The implementations that were used to develop normalization, the original design, and sample code in UAX #15 and charlint are actually the following (the missing wording was a glitch that escaped examination):

D2'. In any character sequence beginning with a starter S, a character C is blocked from S if and only if there is some character B between S and C, and either B is a starter or it has the same or higher combining class as C.

The following table shows the difference between D2 and D2', where k and i are nonzero canonical combining classes (ccc).

Table 1: Differences
ccc(B)	ccc(C)	B blocks C?	Comments
0	0	irrelevant	impossible: B becomes S as soon as it is seen
0	k	irrelevant	impossible: B becomes S as soon as it is seen
i	0	yes	was no in D2
i	k = i	yes	avoids affecting ordering in both cases
i	k > i	no	allows combination in both cases
i	i > k	irrelevant	impossible after canonical reordering

Frequency of Occurrence

Fortunately, the difference between these is limited to sequences that should never occur in real data. The only situations where there is a difference is where there are two starters that would primary-combine, but happen to be separated by a non-starter. The two starters can only those in the table Double Starters (at the end of this document). An important feature about these combinations are that in well-formed text in any language, no non-starters will occur between the possible pairs of starter characters that primary combine. For example, one never sees the sequence:

U+1100 (ᄀ) HANGUL CHOSEONG KIYEOK + U+0300 (◌̀) COMBINING GRAVE ACCENT + U+1161 (ᅡ) HANGUL JUNGSEONG A

According to the old D2, the NFC form of this would be U+AC00 (가) HANGUL SYLLABLE GA + U+0300 (◌̀) COMBINING GRAVE ACCENT; that is, the second starter is not blocked from the first, and combines with it. D2' prevents this, and the NFC form stays the same.

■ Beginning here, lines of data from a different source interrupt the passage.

Computed values

Formula	Space group	System	Functional	Remark	Result
corundum (Al2O3)	-	N_i, charge +1, spin 1, about C1 symmetry, nucleus: O with 4 Al at 1.87 to 1.99 Å, 2.47 Å from the atom with the most spin	r2SCAN on HSE06 geometries	a lower, rearranged state exists; the ground state is unsure	CQ(¹⁷O) 2.19 MHz; N↑ − N↓ in the atom's Voronoi cell 0.050 electrons
amorphous InGaZnO_x (In/Ga/Zn molar ratio 3/1/2)	-	In atom (neighbours O at 2.09, 2.12, 2.19, 2.19, 2.25 and 2.29 Å; nearest metal Ga at 2.77 Å; 2.64 Å from the defect) at interstitial H (charge 0; as H on metal; nearest metals Zn at 1.7 Å, In at 2.6 Å, In at 2.7 Å, Zn at 3.0 Å and Ga at 3.0 Å)	LAK on r2SCAN geometries	a learned potential made the glass; the structure isn't a minimum in HSE06; this form is never the stable one in HSE06	l = 0 component of the spin population in the atom's PAW augmentation sphere -0.003 electrons; α minus β p-electron population in the atom's PAW sphere -0.003 electrons; on-site d spin population (PAW sphere) 0.000 electrons
monoclinic (P21/c) Hf0.5Zr0.5O2 with Ba on 3.12% of the cation sites and compensating vacancies on 1.56% of the O sites	-	stress-free, one quasi-random Zr16Hf15BaO63 cell	r2SCAN+rVV10	-	effective coordination number of O 3.4; average bond length of O 2.134 angstrom
tetragonal (P42/nmc) HfO2	-	clamped to the polar phase's (001) plane at -3% biaxial strain, in its own lowest orientation	DFT-r2SCAN	not checked against measurements	minimum pseudocubic lattice parameter 4.879 angstrom; length of the middle pseudocubic axis 5.089 angstrom; length of the longest pseudocubic cell edge 5.248 angstrom
MeCpH adsorbed on Rh(111)	-	MeCpH: 1-methylcyclopentadiene	detailed balance with unit sticking on r2SCAN+rVV10//rev-vdW-DF2	the same calculation in rev-vdW-DF2 missed its lab check on binding energies; the slab's lower magnetic state isn't used	common logarithm of the desorption rate coefficient k_des in s⁻¹ at 200 °C -10.7; common logarithm of the desorption rate coefficient k_des in s⁻¹ at 300 °C -5.6; common logarithm of the desorption rate coefficient k_des in s⁻¹ at 400 °C -2.0
amorphous InGaZnO_x (In/Ga/Zn molar ratio 4/1/1)	-	Ga atom (bonded to 4 O; 2.45 Å from the defect) at interstitial H (charge -1; as a hydroxyl; nearest metals Zn at 2.3 Å, Ga at 2.5 Å, In at 2.5 Å, Zn at 2.7 Å and Ga at 2.8 Å)	DFT-r2SCAN	not checked against measurements; a learned potential made the glass; it may ionize in a larger cell; metals trap two of the electrons, and in HSE06 such forms are almost never as stable as charge +1; without the cell's charged background, about 0.2 eV higher per unit of positive charge; with the core hole its sign may differ	initial-state Ga 1s binding energy relative to the average for gallium in the defect-free film 0.06 eV; initial-state Ga 1s core-level binding energy shift relative to the same atom in the defect-free structure 0.11 eV
Ag	Fm-3m	free-standing 1.31 nm diameter [100] nanowire, 32 atoms per repeat, 300 K, current along the wire	PBEsol + non-self-consistent spin-orbit coupling on rescaled r2SCAN geometries	not checked against measurements	conductance in the ballistic limit 13.7 G₀; ballistic conductance per unit area 0.808 ×10¹⁵ S/m²; ratio of ballistic conductance per cross-sectional area to that of the bulk 0.929; CRTA conductivity divided by the bulk value at identical τ 0.648
H-covered diamond(111)	-	neutral Ge atom on C's site, in-plane supercell area of 0.88 nm²	r2SCAN+rVV10	its k-points omit Γ, so the gap may be too wide	highest occupied level of the slab (with Ge in the top atomic layer, relative to vacuum) -3.65 eV; lowest unoccupied level of the slab (with Ge in the top atomic layer, relative to vacuum) -0.58 eV; highest occupied level of the slab (with Ge in the second atomic layer, relative to vacuum) -3.64 eV; lowest unoccupied level of the slab (with Ge in the second atomic layer, relative to vacuum) -0.52 eV
third transition state for Si–N bond cleavage by aqueous OH⁻ in the silicon nitride cluster model SiH(OH)2-NHSiH3	-	3 further explicit waters, etchant at 1 mol/L, associative path; at this point: Si-N breaks	ωB97M-V/SMD//B3LYP-D4	-	Wiberg bond index (WBI) for the Si-N bond to the departing group 0.23; IAO-derived charge of the silicon center 1.64 e; IAO-derived partial atomic charge on the N being displaced -0.98 e
α-cristobalite SiO2(101) surface with 4.9 single silanols/nm²	-	etch step (*NH)SiF3 + HF(g) + H2O(g) → *NH2 + H2O(g) + SiF4(g) (HF breaking the last Si-N back bond, with H2O as the proton's relay), simulation cell of 1.63 nm²	transition-state theory on rev-vdW-DF2//r2SCAN+rVV10	r2SCAN+rVV10 missed its lab check on barriers; a lower path may exist	base-10 logarithm of the first-order rate constant in s⁻¹ for reaction of the adsorbed reactant at 25 °C -1.4; base-10 logarithm of the first-order rate constant in s⁻¹ for reaction of the adsorbed reactant at 250 °C 3.8; base-10 logarithm of the first-order rate constant in s⁻¹ for reaction of the adsorbed reactant at 600 °C 6.5
the reaction Al(C2H5)F* → AlF* + C2H5* on Al-terminated Al3Ti(110)	-	-	harmonic transition-state theory on r2SCAN+rVV10//rev-vdW-DF2	the same calculation in rev-vdW-DF2 missed its lab check on barriers	log10 k_fwd (s⁻¹) at 200 °C 6.4; log10 k_fwd (s⁻¹) at 300 °C 7.8; log10 k_fwd (s⁻¹) at 400 °C 8.8; log10 of the reverse reaction rate per site in s⁻¹ at unit coverages and 300 °C 13.1
gas-phase EI fragmentation SnCl2I + e⁻ → [SnCl2]⁺ + I + 2e⁻	-	-	CCSD(T)//ωB97X-D3(BJ)	not checked against measurements	thermodynamic threshold (T = 0 K) 10.69 eV
the product complex of the gas-phase ligand exchange B(CH3)3 + BH3 → BH(CH3)2 + BH2CH3	-	singlet	ωB97X-D3(BJ)	-	relative entropy at 298 K and 1 bar (vs. separated reactants) -158.1 J/(mol K); bond length d_B–B of the additional intermolecular bond between the reactants 1.80 angstrom; B–B Mayer bond order (additional bond between the reactants) 0.33; d(B–H) of the additional bond between the reactants 1.34 angstrom; Mayer bond order (MBO) of the additional B–H bond linking the reactants 0.45; overall charge on the first reactant's atoms by Hirshfeld (stockholder) partitioning -0.06 e
O in place of N at the 180° domain wall on (21-30) in wurtzite AlN	-	an IDB* with a kink every 2½ cells, whose step moves those kinks, charge +1, one defect per 123 Å² of wall	r2SCAN+rVV10	-	minimum O bond length at the lowest-energy domain-wall site 1.91 angstrom; Bader atomic charge of O in the minimum-energy configuration at the domain wall -1.79 e; distance from O to its nearest bonded neighbour in the preferred domain 1.95 angstrom; QTAIM (Bader) net charge of O in its favored domain -1.80 e
TiN(100) (clean surface)	-	inhibitor layer of butylsilane (bound by SiH3(nBu) → SiC4H11* + ½ H2), A = 1.78 nm², θ = 0.6 molecules nm⁻²	r2SCAN+rVV10	-	vdW surface coverage fraction 0.21; diameter of the largest gap in the layer 10.4 angstrom; mean top-atom height of the adsorbed molecules above the surface 4.6 angstrom
reaction BCl3(NH3)(g) → BCl3(g) + NH3(g)	-	-	B2GP-PLYP-D3(BJ)//ωB97X-D3(BJ)	not checked against measurements	ΔE_diss(0 K) 0.97 eV
isolated system of one neutral rubidium atom and one neutral lead atom	-	lowest electronic state found, positive when Pb carries the partial positive charge	scalar-relativistic r2SCAN	-	dipole moment with the atoms 0.8 Å apart -4.88 D; dipole moment with the atoms 0.9 Å apart -4.70 D; dipole moment with the atoms 1 Å apart -4.89 D; dipole moment with the atoms 1.1 Å apart -5.31 D; dipole moment with the atoms 1.2 Å apart -5.82 D; dipole moment with the atoms 1.3 Å apart -6.28 D
S substituting for Si at the coincidence interface of Si-terminated CoSi2(111) with N-terminated WC-type TaN(0001)	-	one solute atom per 0.86 nm², matched at 7:12 surface cells, rotated by 10.9°, TaN strained by -2.2% and -2.2%	DFT-r2SCAN	this method missed its lab check; an idealized interface, with no sites tried inside the TaN; a lower structure may exist; the clean interface may be only metastable; the conductor would break within itself first; the fracture surfaces are metastable	ΔW_sep per solute atom (Rice-Wang), solute on the CoSi2 fracture surface, negative for embrittlement -1.37 eV; change in work of separation per unit area, solute on the CoSi2 fracture surface -0.26 J m⁻²
amorphous In-Ga-Zn oxide (In:Ga:Zn = 1:1:4)	-	Zn atom (with a share of the trapped electrons; neighbours O at 1.96, 1.99 and 2.04 Å; nearest metal Zn at 2.48 Å; 2.11 Å from the defect) at an O vacancy holding one H (charge -1; as H on metal; the missing O was bonded to 1 In, 1 Ga and 2 Zn; nearest metals Zn at 1.6 Å, In at 1.6 Å, Zn at 2.1 Å, Zn at 2.4 Å and Ga at 2.9 Å)	HSE06 ΔSCF on r2SCAN geometries	not checked against measurements; a learned potential made the glass; it may ionize in a larger cell; metals trap two of the electrons, and in HSE06 such forms are almost never as stable as charge +1; without the cell's charged background, about 0.2 eV higher per unit of positive charge	Zn 2p core-level binding energy shift relative to the Zn average in the defect-free film -0.06 eV
zinc-blende BP	-	N_i	DFT-HSE06	-	shortest N–B bond length, q = +1 1.40 angstrom; shortest N–B bond length, q = -1 1.39 angstrom
exchange reaction ZrCl4(g) + Al(C2H5)3(g) → Zr(C2H5)Cl3(g) + Al(C2H5)2Cl(g)	-	-	collision-limit rate theory on CCSD(T)//ωB97X-D3(BJ)	not checked against measurements; no saddle was found, and the real rate may be far lower	upper bound on log10(k∞/cm³ molecule⁻¹ s⁻¹) at 100 °C -9.7; upper bound on log10(k∞/cm³ molecule⁻¹ s⁻¹) at 200 °C -9.6; upper bound on log10(k∞/cm³ molecule⁻¹ s⁻¹) at 300 °C -9.5; upper bound on log10(k∞/cm³ molecule⁻¹ s⁻¹) at 400 °C -9.5
gas-phase reaction LaI3 + H2O → LaI2(OH) + HI	-	-	ωB97M-V//PBE0-D3(BJ)	not checked against measurements; the saddle lies below the separated products; the reactants first form a complex; the barrier from the reactants' complex may be much higher	one-step activation enthalpy at 298 K relative to the separated reactants -14.9 kJ/mol; Gibbs free energy of activation at 298 K and 1 bar (one step, relative to separated reactants) 22 kJ/mol; Gibbs free energy of activation at 500 K and 1 bar (one step, relative to separated reactants) 49 kJ/mol; Gibbs free energy of activation at 700 K and 1 bar (one step, relative to separated reactants) 74 kJ/mol
Ta5P3	Pnma	-	optB88-vdW//rev-vdW-DF2	not checked against measurements	ΔGf(200 °C) in the harmonic approximation, relative to solid Ta and black P -0.695 eV per atom; ΔGf(300 °C) in the harmonic approximation, relative to solid Ta and black P -0.690 eV per atom; ΔGf(400 °C) in the harmonic approximation, relative to solid Ta and black P -0.685 eV per atom
isolated system of one neutral tellurium atom and one neutral xenon atom	-	head-on impact, CM-frame energies, lowest electronic state obtained	scalar-relativistic CCSD(T)	not checked against measurements	classical turning point at 1 eV 2.694 angstrom; classical turning point at 3 eV 2.283 angstrom; classical turning point at 10 eV 1.962 angstrom; classical turning point at 30 eV 1.663 angstrom; classical turning point at 100 eV 1.320 angstrom; classical turning point at 300 eV 1.028 angstrom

Although one would never hit these sequences in real data, formally it is important to correct the definition for two reasons.

Unless the definition is fixed, NFC and NFKC do not obey canonical equivalence for these sequences.
- i.e., there are some x and y where toNFD(x) ≠ toNFD(y), but toNFC(x) = toNFC(y)
Unless the definition is fixed, NFC and NFKC are not idempotent, and thus not a folding.
- i.e., there is some x such that toNFC(toNFC(x)) ≠ toNFC(x)

An example of where D2 causes failure of idempotency is where x is sequence (A) above followed by U+0323 (◌̣) COMBINING DOT BELOW. The first NFC produces

U+AC00 (가) HANGUL SYLLABLE GA + U+0300 (◌̀) COMBINING GRAVE ACCENT + U+0323 (◌̣) COMBINING DOT BELOW.

The second NFC reverses the order of the accents, producing

U+AC00 (가) HANGUL SYLLABLE GA + U+0323 (◌̣) COMBINING DOT BELOW + U+0300 (◌̀) COMBINING GRAVE ACCENT.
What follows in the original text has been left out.